Integrating membrane filtration, photocatalysis, and Fenton-like processes into a synergistic photocatalytic membrane has emerged as a highly promising strategy for efficient water treatment. Herein, a FeOOH/g-C₃N₄/CA composite membrane (FGCM) was designed and fabricated to combine membrane filtration with photocatalysis. Owing to the rational design, the FGCM achieved efficient separation of photo-generated charges and responded effectively to both visible light and actual solar light. The catalytic performance of the FGCM for rhodamine B (RhB) removal was systematically investigated under visible light with H₂O₂ assistance. The results showed a 93.2% removal within 2.72 ms residence time under optimized conditions. Experimental and mechanistic analysis demonstrated that the rational design of the FeOOH/g-C₃N₄ heterojunction broadened the visible-light absorption range and enhanced charge separation. Scavenging experiments and electron paramagnetic resonance (EPR) detection proved that ·OH, O₂˙⁻/¹O₂, and h⁺ played important roles in RhB removal.

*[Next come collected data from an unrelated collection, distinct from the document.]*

Relaxed structures: VMoN2

In VMoN2, every N atom was replaced by P or As. Each began in the structure of VMoN2, and the atoms and the lattice relaxed within its symmetry.

VMoN2 (P3m1), relaxed in r2SCAN (VASP):
{"group": "P3m1", "cell": {"a": 2.801, "c": 10.976}, "sites": [["Mo", "1a", 0, 0, 0.4928], ["Mo", "1a", 0, 0, 0.7566], ["N", "1b", "1/3", "2/3", 0.6317], ["N", "1b", "1/3", "2/3", 0.8843], ["N", "1c", "2/3", "1/3", 0.125], ["N", "1c", "2/3", "1/3", 0.361], ["V", "1a", 0, 0, 0.0054], ["V", "1a", 0, 0, 0.2432]]}

VMoN2 (P3m1), relaxed in LDA (VASP):
{"group": "P3m1", "cell": {"a": 2.767, "c": 10.843}, "sites": [["Mo", "1a", 0, 0, 0.4933], ["Mo", "1a", 0, 0, 0.7562], ["N", "1b", "1/3", "2/3", 0.6302], ["N", "1b", "1/3", "2/3", 0.8838], ["N", "1c", "2/3", "1/3", 0.1257], ["N", "1c", "2/3", "1/3", 0.3617], ["V", "1a", 0, 0, 0.0054], ["V", "1a", 0, 0, 0.2437]]}

VMoP2 (P3m1), relaxed in PBE (Quantum ESPRESSO):
{"group": "P3m1", "cell": {"a": 3.189, "c": 12.689}, "sites": [["Mo", "1a", 0, 0, 0.4979], ["Mo", "1a", 0, 0, 0.7527], ["P", "1b", "1/3", "2/3", 0.6261], ["P", "1b", "1/3", "2/3", 0.8815], ["P", "1c", "2/3", "1/3", 0.1249], ["P", "1c", "2/3", "1/3", 0.3667], ["V", "1a", 0, 0, 0.0023], ["V", "1a", 0, 0, 0.2479]]}

VMoP2 (P3m1), relaxed in LDA (VASP):
{"group": "P3m1", "cell": {"a": 3.136, "c": 12.551}, "sites": [["Mo", "1a", 0, 0, 0.4975], ["Mo", "1a", 0, 0, 0.753], ["P", "1b", "1/3", "2/3", 0.626], ["P", "1b", "1/3", "2/3", 0.8823], ["P", "1c", "2/3", "1/3", 0.1249], ["P", "1c", "2/3", "1/3", 0.3661], ["V", "1a", 0, 0, 0.0026], ["V", "1a", 0, 0, 0.2475]]}

VMoAs2 (P3m1), relaxed in PBE (Quantum ESPRESSO):
{"group": "P3m1", "cell": {"a": 3.311, "c": 13.317}, "sites": [["As", "1b", "1/3", "2/3", 0.626], ["As", "1b", "1/3", "2/3", 0.881], ["As", "1c", "2/3", "1/3", 0.1246], ["As", "1c", "2/3", "1/3", 0.3678], ["Mo", "1a", 0, 0, 0.4978], ["Mo", "1a", 0, 0, 0.7527], ["V", "1a", 0, 0, 0.0022], ["V", "1a", 0, 0, 0.2478]]}

VMoAs2 (P3m1), relaxed in LDA (VASP):
{"group": "P3m1", "cell": {"a": 3.248, "c": 13.132}, "sites": [["As", "1b", "1/3", "2/3", 0.626], ["As", "1b", "1/3", "2/3", 0.8819], ["As", "1c", "2/3", "1/3", 0.1247], ["As", "1c", "2/3", "1/3", 0.367], ["Mo", "1a", 0, 0, 0.4974], ["Mo", "1a", 0, 0, 0.7531], ["V", "1a", 0, 0, 0.0026], ["V", "1a", 0, 0, 0.2474]]}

The ·OH and O₂˙⁻ radicals, produced from charge separation in g-C₃N₄, served as the dominant species for RhB degradation, while the promoted electron transfer from g-C₃N₄ to FeOOH drove the Fe(III)/Fe(II) cycle to continuously activate H₂O₂. Furthermore, the FGCM system demonstrated good anti-fouling ability, stability, and adaptability in complex water matrices.